Why parents seriously consider any of these proposals is beyond comprehension.

Perversely, the typical parental response is, “Take ’em while they’re young,” even and maybe especially among the upper middle class. In well-to-do neighborhoods where the financial wherewithal exists for mom to be home for her children, it is a minority that eschews pre-school these days, and a smaller minority still that says no to kindergarten. “Got to get him into the right pre-school if we want little Johnny to get into Harvard.” There is no opposing force of any weight on the education/political scene demanding the abolition, or even the delay, of institutionalization, or the attenuation of serial parenting, despite the rise of such free market phenomena as homeschooling, Mom’s Clubs, and periodicals catering to stay-at-home mothers. Yes, even in homeschool circles, few question institutional schooling for other people’s children.

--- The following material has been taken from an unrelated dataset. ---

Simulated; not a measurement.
{"fragment": "cyclo[CH(SiCl2)CHCHCHCH]", "formula": "SiC5H5Cl2", "face": "tetragonal MoSi₂(112)", "about": "Part of a network of reactions for the thermal atomic layer deposition of MoSi2 on itself. The slab was cut from the crystal at rev-vdW-DF2's lattice (a = 3.215, c = 7.867 Å), and is 8.3 Å thick, with its lowest 57% of atoms held and Si outermost. In rev-vdW-DF2 it had the lowest surface energy of 19 endings of 9 low-index faces that aren't polar, each in its smallest cell, at chemical potentials midway between those of the film's equilibria with its two neighbouring solids. In rev-vdW-DF2's tests of this slab with Cl, CO and an adatom, a finer k-mesh than the energies' moved an energy of adsorption by up to 0.02 eV (1.8%), a wider cell (where the site was the same) by 0.03 eV (2.3%), and more held layers by 0.09 eV (7.4%), where the percentages are of those energies' mean size. Its outer atoms shift off their symmetric places, in patterns that lie within 0.02 eV a cell of one another. The film is taken to be this form of the crystal, though it may grow in another, or be amorphous.", "method": "Plane-wave PAW DFT. rev-vdW-DF2 made the structures and vibrations, from starts that learned potentials proposed, and r²SCAN+rVV10, optB88-vdW and RPBE are single points on those structures. optB88-vdW is close kin to rev-vdW-DF2, so their agreement shows little, and RPBE has no dispersion, so it binds large fragments too weakly. A star marks what is adsorbed. Each fragment is alone in its cell on a clean face, where a film that grows is crowded and rough. Energies are electronic, with no zero-point energy unless they say so. The slab is Mo24Si60, with its lowest 48 atoms held, in a cell of 1.24 nm² by 25 Å, with a dipole correction. Its k-mesh is 2×2 shifted for structures and 3×3 for energies, which are extrapolated from a Gaussian smearing of 0.2 eV. Each energy had a search for lower electronic states. rev-vdW-DF2's also tested for a magnet, and the other methods have spin only where it found one. Free molecules and solids were relaxed in rev-vdW-DF2 too, in cells and meshes of their own, and each method has one cutoff for them and the slab. Atoms count as bonded within 1.22 times the sum of their covalent radii plus 0.1 Å, and hollows of different stacking aren't told apart.", "search": "The learned potential PET-MAD relaxed 112 starts, which were made by docking it at random sites. It then tried 96 changes to the lowest. Another learned potential relaxed 144 more starts. DFT relaxed 2 of the proposed structures.", "known_errors": ["Against 9 binding energies of H, O and small molecules on Ru, Rh and Ir, derived from measurements, the mean absolute error was 0.33 eV (29% of the mean size) in rev-vdW-DF2, 0.49 (43%) in r²SCAN+rVV10, 0.33 (29%) in optB88-vdW and 0.29 (25%) in RPBE. In rev-vdW-DF2, all of them were too strong. RPBE's error is mostly that of NH₃ and two alkanes, which it binds too weakly or not at all. In rev-vdW-DF2, 7 differences between them of over 0.2 eV (0.61 on average) were 25% off, and 100% had the right sign. So rev-vdW-DF2 missed our pass mark (0.2 eV and 25%, with differences under 50% off and 85% right in sign). Trends between faces are barely tested. No measured case had a halogen, a precursor or a large ligand, or was on Mo or a compound.", "A random 75 early fragments were searched again, about three times as hard and from another seed. In rev-vdW-DF2 that found a state over 0.1 eV lower (3% of a mean formation energy) in 6 of them, by at most 0.8 eV. The larger ones among them had had about 50 to 65 starts on PET-MAD, where later ones have 112."], "first_starts_that_became_something_else_on_PET-MAD": {"cyclo[CH(SiCl)CHCHCHCH]* + Cl*": 19, "cyclo[CCHCH(SiCl2)CHCH]* + H*": 2, "cyclo[CH(Si)CHCHCHCH]* + 2 Cl*": 2, "[Cl][Si]1[CH]2[CH][CH][CH][CH]21* + Cl*": 1, "others": 2}, "formation_energy_eV": {"reaction": "2 HCl(g) + SiH4(g) + 5 CH4(g) → cyclo[CH(SiCl2)CHCHCHCH]* + 10.5 H2(g)", "rev-vdW-DF2": 1.99, "r²SCAN+rVV10": 2.61, "optB88-vdW": 1.96, "RPBE": 4.62, "range": "2.66 eV, 95% of their mean size (0.65 eV without RPBE)", "signs": "agree"}, "in_rev-vdW-DF2": {"bonded": "Si to 1 Mo and 1 Si; C to 1 Si (×4)", "bonds_to_the_slab_Å": {"Si2–Mo(s)": [2.56], "Si2–Si(s)": [2.82], "C6–Si(s)": [1.96], "C8–Si(s)": [1.96], "C10–Si(s)": [2.01], "C12–Si(s)": [1.94]}, "own_bonds_Å": {"Cl1–Si2": 2.17, "Si2–Cl3": 2.12, "Si2–C4": 1.91, "C4–C6": 1.54, "C6–C8": 1.54, "C8–C10": 1.54, "C4–C12": 1.55, "C10–C12": 1.56}, "bader_charge_e": -2.47, "bader_charges_e": {"Cl1": -0.72, "Si2": 1.77, "Cl3": -0.75, "C4": -0.6, "C6": -0.58, "C8": -0.57, "C10": -0.53, "C12": -0.6}, "work_function_eV": {"clean": 4.58, "with_it": 4.5}, "d_band_centre_of_the_bonded_atoms_when_clean_eV": -0.28, "largest_move_of_a_slab_atom_Å": 1.02, "wavenumbers_cm-1": "48 93 100 124 153 201 244 254 342 356 396 422 459 479 527 595 676 691 741 848 874 911 986 990 993 1017 1042 1052 1063 1147 1166 1201 1220 1227 2911 2935 2940 2961 2981", "poses_and_their_eV_above_it_on_the_structures_mesh": [["Si to 1 Mo and 1 Si; C to 1 Si (×4)", 0.0], ["Si to 1 Mo and 1 Si; C to 1 Si (×2)", 0.46]], "structure_Å": "Cl1 0.00 0.00 2.47; Si2 -1.54 -1.20 1.54; Cl3 -3.27 -0.45 2.51; C4 -1.32 -2.92 2.35; H5 -1.33 -2.84 3.45; C6 -2.52 -3.73 1.82; H7 -3.35 -3.78 2.54; C8 -1.98 -5.13 1.43; H9 -2.51 -5.94 1.96; C10 -0.46 -5.17 1.71; H11 -0.23 -5.70 2.65; C12 -0.06 -3.67 1.84; H13 0.79 -3.55 2.54; Mo(s) -1.41 -1.45 -1.01; Si(s) -3.20 -2.99 0.13; Si(s) -2.41 -5.64 -0.40; Si(s) 0.31 -6.18 0.15; Si(s) 0.51 -2.93 0.14"}, "notes_on_the_results": {"doubts": ["It moves an atom of the slab by 1.02 Å, so it doesn't simply lie on the face as that was cut."]}, "run_times": ["a search for a fragment's poses with the learned potential PET-MAD (97 atoms): 680 s on 16 vCPUs (AMD EPYC).", "relaxations with a learned potential, and not DFT (97 atoms): 18 s on one shared H100.", "rev-vdW-DF2 relaxation of a slab, 3 runs (84 to 97 atoms): 23 to 664 s each on 16 vCPUs (AMD EPYC, Intel Xeon).", "rev-vdW-DF2 single point on a slab, with a search for lower electronic states, 3 runs (84 to 97 atoms): 16 to 186 s each on 16 vCPUs (AMD EPYC).", "r²SCAN+rVV10 single point on a slab, with a search for lower electronic states, 2 runs (84 to 97 atoms): 92 to 297 s each on 16 vCPUs (AMD EPYC, Intel Xeon).", "optB88-vdW single point on a slab, with a search for lower electronic states, 2 runs (84 to 97 atoms): 29 to 113 s each on 16 vCPUs (AMD EPYC, Intel Xeon).", "RPBE single point on a slab, with a search for lower electronic states, 2 runs (84 to 97 atoms): 41 s each on 16 vCPUs (AMD EPYC, Intel Xeon).", "rev-vdW-DF2 force constants of an adsorbate by finite differences in the DFT code, 3 runs (97 atoms): 479 to 1,282 s each on 16 vCPUs (Intel Xeon)."]}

This is not to say that a math tutor or a co-op class puts children in imminent danger, or that teachers other than parents can’t offer valuable insights and experiences. Rather, it is the daylong institutionalization of children of all ages that must be condemned. Through daylong institutional schooling, America’s parents have rendered themselves utterly impotent. Having farmed out the rearing of our children, we are not parents at all, but boarding house proprietors, providing little more than room and, if the children are lucky, three squares a day. We are in danger of becoming, wholly unwittingly, the next Spartan race with our children this country’s first generation to be raised not by parents, or even part-time parents, but by a procession of strangers. The wide acceptance of serial parenting is a Gordian knot that separating school and state alone cannot cut.

Liberating education from the dead hand of government is a laudable goal, but is nevertheless only one of many stepping-stones on our way to abandoning the institutional school and attaining intellectual freedom for our children.